1) In India, the management is all squeaky and engaged in skirmish. The micromanagement has been induced to a great painstaking level and it irritates the good guys at work. People who are technically less adept will listen to those bs talks but guys who know their knowledge, will not care. Therefore, you will see good attrition rate of good employees. Don't trust me, ask the existing employees.
2) Bad, bad hiring. Right now, they are only inclined to hire technically inferior people/folks with no aspiration. That is demotivating.
3) Not everyone likes to work in weekend, night shift, holidays. It should be made _crystal-clear_ to everyone at the point of hiring that 'hey, this is support. All the unholy sum up will be there, as long as you are here'.

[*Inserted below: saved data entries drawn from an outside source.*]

Learned estimates of DFT results for materials that may not exist (not calculations):

Q: What does ML-r²SCAN and r²SCAN+rVV10 give for AgOCN [P21/m]?
A: The electronic dielectric constant is 3.43.

Q: What does ML-r²SCAN and PBEsol+U give for Li3Y3TiS8 [R-3m]?
A: The electronic dielectric constant is 6.94.

Q: What does ML-DFT (r2SCAN) give for Li2Ba4Si4O12Te [I-42m]?
A: The electronic dielectric constant is 3.23.

Task: estimate the ML-DFT (r2SCAN) result for RbCaTlB4H16 [R-3m].
Answer: optical dielectric constant calculated with r2SCAN 2.60

Q: What does ML-DFT (r2SCAN) give for Pr2SnSi2S8 [Cc]?
A: The electronic dielectric constant is 6.06.

Task: estimate the ML-hybrid DFT (HSE06) result for Tl5Ag5Bi2Se8 [P4mm].
Answer: electronic dielectric constant 12.2

Task: estimate the ML-DFT (r2SCAN) result for Li4Ca2MgTeS4 [P-3m1].
Answer: electronic dielectric constant 4.60

Task: estimate the ML-r²SCAN and r²SCAN+rVV10 result for As2Se2S [P2_1/m].
Answer: electronic dielectric constant 12.3

Q: What does ML-hybrid DFT (HSE06) give for Cd4Ta2O9 [P2_1/c]?
A: The electronic dielectric constant is 4.40.

Task: estimate the ML-DFT (r2SCAN) result for Mg4TeSe2S [Pmm2].
Answer: electronic dielectric constant 4.37

Task: estimate the ML-DFT (r2SCAN) result for Sc5Ta2Nb3Ge3O26 [P-1].
Answer: electronic dielectric constant 4.96

Q: What does ML-hybrid DFT (HSE06) give for Y2NbO5 [Pnma]?
A: The electronic dielectric constant is 4.81.

Task: estimate the ML-DFT (r2SCAN) result for CaTaO2N (calcium tantalum oxynitride) [C2/c].
Answer: optical dielectric constant calculated with r2SCAN 5.78

Task: estimate the ML-r²SCAN+rVV10 and HSE06 result for Li3PaS4 [P2/c].
Answer: electronic dielectric constant 5.54

Task: estimate the ML-DFT (r2SCAN) result for Na7Sr3Lu2N7O27 [P222_1].
Answer: electronic dielectric constant 2.55

Task: estimate the ML-hybrid DFT (HSE06) result for Rb4CdCl6 [P-1].
Answer: electronic dielectric constant 2.49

MoNa₂S₄ in P6₃/m, hexagonal | ML-r2SCAN+rVV10 | phonon free energy at 200 K 11.5 meV/atom
RhInBa₃O₆ in R3̄c, rhombohedral, 300 K | ML-r2SCAN | lattice component of thermal conductivity (κ_l) 5.4 W/mK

rhombohedral Mn4YF10 [R-3m] was studied in ML-r2SCAN+U, where its m* of holes parallel to the (001) plane equals 6.4 m_e.
Nb6WBi [Pm-3] was studied in ML-r2SCAN, where its transverse sound velocity equals 2.72 km/s.
Within ML-r2SCAN with spin–orbit coupling, cubic KLi3Ta4O12 [Im-3] is found to have a spin-splitting coefficient α_VB of 0.0000 eV Å.
Within ML-r2SCAN, monoclinic YCo2Au3 [Pc] is found to have an estimated band-gap energy (incl. SOC) of 0.00 eV.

4) Once you are technically good and have achieved STSE/TSE/TAM level, it is *hard* to progress much. Because, with given workload, you won't be able to pursue own studies, unless you spend sleepless nights alone with a computer. And the management folks won't let you pursue higher.
5) IMPORTANT - please let an engineer be another engineer's manager. I have had lots of managers and I don't think one of them was better than me, either technically or academically. For a company of the standard of Red Hat, that is pathetic. In fact, I know that most of them weren't engineers at all. Some mere team leads here and there with some management jargon which they blurb on the new guys.